Rat Effing

13 April 2005



British Election's 21st Century Dirty Trick

Dirty tricks in elections are as old as elections themselves. They are part of the reason that many voters are turned off, not understanding that they are part of the game. When they don't disenfranchise anyone, they are harmless. And if well executed, they take on the glory of a really good practical joke. This year, the British Conservatives have struck with a 21st Century move, a trick website targeting a sitting Liberal Democrat MP. Dick Tuck would be proud.

Mark Oaten is the sitting MP for Winchester, a member of the Liberal Democrats. His website is a rather unimaginatively chosen one -- www.markoaten.com. However, those in the UK are more familiar with the web syntax that usually gives them website suffixes like "ac.uk" or "co.uk." The Conservative Party's candidate, George Hollingberry, is using www.markoaten.co.uk as one of his sites. He says a third party bought it and let him use it. So, when people try to go to Mark Oaten's site, they don't get there if they use standard UK nomenclature -- they get the Tory site.

Mr. Oaten, who would probably win in any cybersquatting lawsuit, has demanded that Mr. Hollingberry call off the trick, saying it was "pretty pathetic." Whether Mr. Hollingberry will do so or not remains to be seen, but he claims this is just an example of "smart campaigning." Since the Labour candidate, Patrick Davies, isn't getting any press attention because of the row, he has called it a "piffling issue." UK Independence Party candidate David Abbott appears not to have commented as yet.

There was a time in British politics when the dirty trick was less technological. An apocryphal story has a die-hard Liberal activist taking an election flier from each of the other parties and wrapping them around two bricks. The brick with the Labour leaflet would go through the window of local Tory Party headquarters late one night, while the other brick surrounded in its Conservative leaflet would crash through a window at Labour's HQ. What made this so delightful came next -- a press release from the Liberal condemning the hooliganism of the other two parties.

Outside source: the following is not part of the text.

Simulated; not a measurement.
{"formula": "V12Ge3As", "space_group": "Pmmm", "property": "orbital make-up of the electronic states", "method": {"name": "r²SCAN, with Löwdin's projections of the states", "program": "our DFT code", "known_error": "In our tests on 61 crystals, our DFT code and VASP agreed within 0.05 eV on a centre and 1 point on a share nine times in ten, but another choice of orbitals often changes a share by 10 to 60% of itself, and typically moves a centre by 0.1 eV, or by 0.3 for an early metal's d and 0.7 for a metal's p."}, "notes": ["Our DFT code projects the states on free atoms' orbitals, made orthogonal by Löwdin's method, and our own script averages over energy, so counts and shares are approximate.", "A shell's centre is the mean energy of the middle 80% of its filled states, over all its element's atoms, and its marks are the means around their 10% and 90% points. Its count includes its share of the bonds, so a formally empty shell has one too.", "Energies are from the Fermi level, and states are counted down to −17 eV. A shell may have gaps between its marks, so its centre is a mean and needn't be a level. Weight in a distant band can pull a mark far out, and the centre too.", "Densities of states are of both spins, and are converged to about 5%, except beside narrow peaks and in dips. Those at the Fermi level are averaged over about 0.1 eV, so beside a steep edge they take in its tail.", "The rest of the states lies in shells that aren't named, such as most elements' outer s, or in no orbital, as between the atoms. Most metals' empty p shells aren't projected on, so their neighbours' counts and shares take in part of that weight."], "values": {"filled_shells": {"V 3d": {"electrons_per_atom": 4.0, "centre_eV": -1.46, "lower_mark_eV": -3.9, "upper_mark_eV": -0.2}, "Ge 4s": {"electrons_per_atom": 1.3, "centre_eV": -9.6, "lower_mark_eV": -10.2, "upper_mark_eV": -7.2}, "Ge 4p": {"electrons_per_atom": 3.3, "centre_eV": -3.56, "lower_mark_eV": -5.3, "upper_mark_eV": -1.4}, "As 4s": {"electrons_per_atom": 1.5, "centre_eV": -12.51, "lower_mark_eV": -12.7, "upper_mark_eV": -10.0}, "As 4p": {"electrons_per_atom": 3.8, "centre_eV": -4.8, "lower_mark_eV": -5.9, "upper_mark_eV": -2.4}}, "states_at_the_fermi_level_per_eV_per_atom": 1.3, "mean_states_per_eV_per_atom_in_ranges_from_the_fermi_level": {"−1.5 to 0 eV": 1.19, "−0.3 to 0 eV": 1.7, "0 to 0.3 eV": 0.67, "0 to 1.5 eV": 0.59}, "shares_at_the_fermi_level_percent": {"V 3d": 89, "Ge 4p": 2, "the rest": 8}, "states_at_the_fermi_level_per_eV_per_atom_of_its_element": {"V 3d": 1.55, "Ge 4s": 0.015, "Ge 4p": 0.17, "As 4s": 0.011, "As 4p": 0.088}}, "structure": {"cell": {"a": 4.729, "b": 4.73, "c": 9.455}, "sites": [["V", "2m", 0, 0.2504, 0], ["V", "2n", 0, 0.2512, 0.5], ["V", "2s", 0.5, 0, 0.1246], ["V", "2s", 0.5, 0, 0.3755], ["V", "4x", 0.2502, 0.5, 0.2511], ["Ge", "1f", 0.5, 0.5, 0], ["Ge", "2q", 0, 0, 0.2501], ["As", "1h", 0.5, 0.5, 0.5]], "relaxed_in": "r²SCAN", "starting_structure": "a calculated one from the Alexandria database"}, "ground_state": {"method": "r²SCAN", "program": "our DFT code", "energy_above_hull_meV_per_atom": 1, "magnetic_order": "none"}, "notes_on_the_results": {"notes": ["Within 1.5 eV of the Fermi level the density of states, per eV and atom and averaged over about 0.1 eV, is highest (1.72) at −0.10 eV. It stays above half of that from −0.72 to +0.08 eV. Within 1.5 eV of the Fermi level it is lowest (0.31) at +0.40 eV."]}, "run_times": {"this_property": ["Our DFT code, r²SCAN single point with density of states (16 atoms, 256 k-points, 1,372-point k-mesh for the density of states): 52 s on 16 vCPUs (AMD EPYC)."]}}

Don Segretti, a minor player in the Watergate scandal, labeled these kinds of dirty tricks with a vulgarism for copulation with a rat. But by whatever name, it seems that these election shenanigans (distinct from stealing an election, which is a dirty trick and then some) have entered the third millennium thanks to Mr. Hollingberry. But the best dirty trick in Winchester this year might be the final candidate on the ballot -- an independent named Arthur Pendragon. His website is www.pendragon-independent.org, and perhaps running as King Arthur isn't such a dirty trick at all. Providing of course, the voter can be bothered to look him up at the library.